This was duly done by Tuesday, an email thanking McIntyre was sent and the data analysis (which had been due in any case for the processing of the July numbers) was updated accordingly along with an acknowledgment to McIntyre and update of the methodology.
The net effect of the change was to reduce mean US anomalies by about 0.15 ºC for the years 2000-2006. There were some very minor knock on effects in earlier years due to the GISTEMP adjustments for rural vs. urban trends. In the global or hemispheric mean, the differences were imperceptible (since the US is only a small fraction of the global area).
There were however some very minor re-arrangements in the various rankings (see data [As it existed in Sep 2007]). Specifically, where 1998 (1.24 ºC anomaly compared to 1951-1980) had previously just beaten out 1934 (1.23 ºC) for the top US year, it now just misses: 1934 1.25ºC vs. 1998 1.23ºC. None of these differences are statistically significant. Indeed in the 2001 paper describing the GISTEMP methodology (which was prior to this particular error being introduced), it says:
The U.S. annual (January-December) mean temperature is slightly warmer in 1934 than in 1998 in the GISS analysis (Plate 6). This contrasts with the USHCN data, which has 1998 as the warmest year in the century. In both cases the difference between 1934 and 1998 mean temperatures is a few hundredths of a degree. The main reason that 1998 is relatively cooler in the GISS analysis is its larger adjustment for urban warming. In comparing temperatures of years separated by 60 or 70 years the uncertainties in various adjustments (urban warming, station history adjustments, etc.) lead to an uncertainty of at least 0.1°C. Thus it is not possible to declare a record U.S. temperature with confidence until a result is obtained that exceeds the temperature of 1934 by more than 0.1°C.
More importantly for climate purposes, the longer term US averages have not changed rank. 2002-2006 (at 0.66 ºC) is still warmer than 1930-1934 (0.63 ºC – the largest value in the early part of the century) (though both are below 1998-2002 at 0.79 ºC). (The previous version – up to 2005 – can be seen here).
In the global mean, 2005 remains the warmest (as in the NCDC analysis). CRU has 1998 as the warmest year but there are differences in methodology, particularly concerning the Arctic (extrapolated in GISTEMP, not included in CRU) which is a big part of recent global warmth. No recent IPCC statements or conclusions are affected in the slightest.
Sum total of this change? A couple of hundredths of degrees in the US rankings and no change in anything that could be considered climatically important (specifically long term trends).
However, there is clearly a latent and deeply felt wish in some sectors for the whole problem of global warming to be reduced to a statistical quirk or a mistake. This led to some truly death-defying leaping to conclusions when this issue hit the blogosphere. One of the worst examples (but there are others) was the ‘Opinionator’ at the New York Times (oh dear). He managed to confuse the global means with the continental US numbers, he made up a story about McIntyre having ‘always puzzled about some gaps’ (what?) , declared the the error had ‘played havoc’ with the numbers, and quoted another blogger saying that the ‘astounding’ numbers had been ‘silently released’. None of these statements are true. Among other incorrect stories going around are that the mistake was due to a Y2K bug or that this had something to do with photographing weather stations. Again, simply false.
But hey, maybe the Arctic will get the memo.

--- TASK STATEMENT ---
Answer these questions using the text on the change to the US temperature data.
(a) By about how much did the change reduce mean US anomalies for the years 2000-2006?
(b) According to the quoted 2001 paper, what is the main reason that 1998 is relatively cooler in the GISS analysis?
(c) Which year does CRU have as the warmest in the global mean?

--- RECORDED DATA ---
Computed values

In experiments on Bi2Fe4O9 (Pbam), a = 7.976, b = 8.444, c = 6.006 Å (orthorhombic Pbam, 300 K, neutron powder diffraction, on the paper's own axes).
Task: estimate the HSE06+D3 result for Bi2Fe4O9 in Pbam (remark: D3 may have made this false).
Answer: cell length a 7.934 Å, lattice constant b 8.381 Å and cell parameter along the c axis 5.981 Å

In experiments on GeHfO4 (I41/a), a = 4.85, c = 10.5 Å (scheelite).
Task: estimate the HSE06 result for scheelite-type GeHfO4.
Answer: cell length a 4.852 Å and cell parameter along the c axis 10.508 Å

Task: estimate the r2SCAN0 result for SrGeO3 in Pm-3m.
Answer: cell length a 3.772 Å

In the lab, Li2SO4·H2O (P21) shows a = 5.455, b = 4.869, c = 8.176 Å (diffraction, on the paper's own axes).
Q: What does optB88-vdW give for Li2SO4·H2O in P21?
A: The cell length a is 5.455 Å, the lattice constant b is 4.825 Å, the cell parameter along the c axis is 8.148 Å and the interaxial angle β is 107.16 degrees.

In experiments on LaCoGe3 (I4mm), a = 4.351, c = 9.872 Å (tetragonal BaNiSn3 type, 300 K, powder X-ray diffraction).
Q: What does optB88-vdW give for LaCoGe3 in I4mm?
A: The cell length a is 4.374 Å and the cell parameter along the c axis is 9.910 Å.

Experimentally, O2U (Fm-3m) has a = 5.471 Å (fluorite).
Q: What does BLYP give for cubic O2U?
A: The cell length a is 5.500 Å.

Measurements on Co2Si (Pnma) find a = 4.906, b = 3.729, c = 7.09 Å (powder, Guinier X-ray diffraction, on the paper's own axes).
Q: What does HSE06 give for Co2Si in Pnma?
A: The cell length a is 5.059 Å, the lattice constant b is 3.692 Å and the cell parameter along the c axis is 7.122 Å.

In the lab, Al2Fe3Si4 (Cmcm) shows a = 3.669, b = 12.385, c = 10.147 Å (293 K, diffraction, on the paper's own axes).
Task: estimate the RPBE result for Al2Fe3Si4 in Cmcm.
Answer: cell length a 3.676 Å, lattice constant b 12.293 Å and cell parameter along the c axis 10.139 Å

==

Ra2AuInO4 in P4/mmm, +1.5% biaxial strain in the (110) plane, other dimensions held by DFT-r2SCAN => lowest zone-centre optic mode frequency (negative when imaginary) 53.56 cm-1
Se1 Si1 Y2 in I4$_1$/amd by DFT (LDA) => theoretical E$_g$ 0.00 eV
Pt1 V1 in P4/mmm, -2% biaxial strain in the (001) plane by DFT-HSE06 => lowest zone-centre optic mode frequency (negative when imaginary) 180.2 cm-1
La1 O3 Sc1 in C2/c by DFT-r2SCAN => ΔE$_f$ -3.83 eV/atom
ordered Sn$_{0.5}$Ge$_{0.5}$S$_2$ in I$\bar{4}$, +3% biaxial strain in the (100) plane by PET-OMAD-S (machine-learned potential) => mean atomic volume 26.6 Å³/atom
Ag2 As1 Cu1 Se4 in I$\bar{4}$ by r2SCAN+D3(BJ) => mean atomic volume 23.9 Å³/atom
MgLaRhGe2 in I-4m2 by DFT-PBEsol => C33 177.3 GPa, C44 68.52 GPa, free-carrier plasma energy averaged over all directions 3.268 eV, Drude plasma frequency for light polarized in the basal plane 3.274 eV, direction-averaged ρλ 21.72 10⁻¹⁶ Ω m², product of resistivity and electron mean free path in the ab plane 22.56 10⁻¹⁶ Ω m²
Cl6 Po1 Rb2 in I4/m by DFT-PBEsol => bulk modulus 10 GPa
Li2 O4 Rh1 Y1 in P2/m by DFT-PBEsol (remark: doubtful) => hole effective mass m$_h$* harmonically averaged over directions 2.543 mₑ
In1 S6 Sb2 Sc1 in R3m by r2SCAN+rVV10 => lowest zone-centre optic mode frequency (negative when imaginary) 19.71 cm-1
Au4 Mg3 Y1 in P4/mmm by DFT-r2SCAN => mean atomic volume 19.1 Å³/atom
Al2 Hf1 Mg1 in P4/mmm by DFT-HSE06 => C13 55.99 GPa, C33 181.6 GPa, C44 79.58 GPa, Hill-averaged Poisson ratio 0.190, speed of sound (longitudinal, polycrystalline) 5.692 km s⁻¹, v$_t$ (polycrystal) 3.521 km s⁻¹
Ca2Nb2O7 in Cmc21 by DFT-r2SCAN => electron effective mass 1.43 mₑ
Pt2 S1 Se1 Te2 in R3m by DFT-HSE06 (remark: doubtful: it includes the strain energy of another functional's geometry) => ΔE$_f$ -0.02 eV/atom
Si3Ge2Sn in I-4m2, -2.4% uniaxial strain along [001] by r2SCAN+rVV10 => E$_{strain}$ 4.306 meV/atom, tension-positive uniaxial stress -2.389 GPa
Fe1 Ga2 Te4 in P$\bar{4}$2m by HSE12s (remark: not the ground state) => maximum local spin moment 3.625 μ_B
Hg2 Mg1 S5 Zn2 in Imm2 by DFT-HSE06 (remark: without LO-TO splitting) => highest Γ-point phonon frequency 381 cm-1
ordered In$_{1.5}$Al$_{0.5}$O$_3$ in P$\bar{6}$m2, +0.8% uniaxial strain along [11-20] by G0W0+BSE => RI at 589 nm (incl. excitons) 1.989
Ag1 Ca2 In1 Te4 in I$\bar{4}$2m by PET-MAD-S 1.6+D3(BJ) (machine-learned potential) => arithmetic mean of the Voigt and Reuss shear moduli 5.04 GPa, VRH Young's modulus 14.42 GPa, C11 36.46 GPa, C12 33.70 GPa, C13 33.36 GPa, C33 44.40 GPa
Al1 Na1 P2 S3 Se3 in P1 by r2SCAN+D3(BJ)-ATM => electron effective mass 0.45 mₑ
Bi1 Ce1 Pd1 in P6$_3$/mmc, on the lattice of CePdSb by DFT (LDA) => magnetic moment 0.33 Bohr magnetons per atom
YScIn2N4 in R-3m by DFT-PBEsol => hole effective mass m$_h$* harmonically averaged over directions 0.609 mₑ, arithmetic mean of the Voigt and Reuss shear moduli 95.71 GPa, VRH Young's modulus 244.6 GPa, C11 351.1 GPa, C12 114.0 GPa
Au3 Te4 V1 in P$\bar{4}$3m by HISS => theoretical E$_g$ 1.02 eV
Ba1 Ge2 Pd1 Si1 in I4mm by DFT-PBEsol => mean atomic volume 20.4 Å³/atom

--- ANSWER TO THIS TASK ---
(a) The change reduced them by about 0.15 ºC.
(b) The main reason is the GISS analysis's larger adjustment for urban warming.
(c) CRU has 1998 as the warmest year.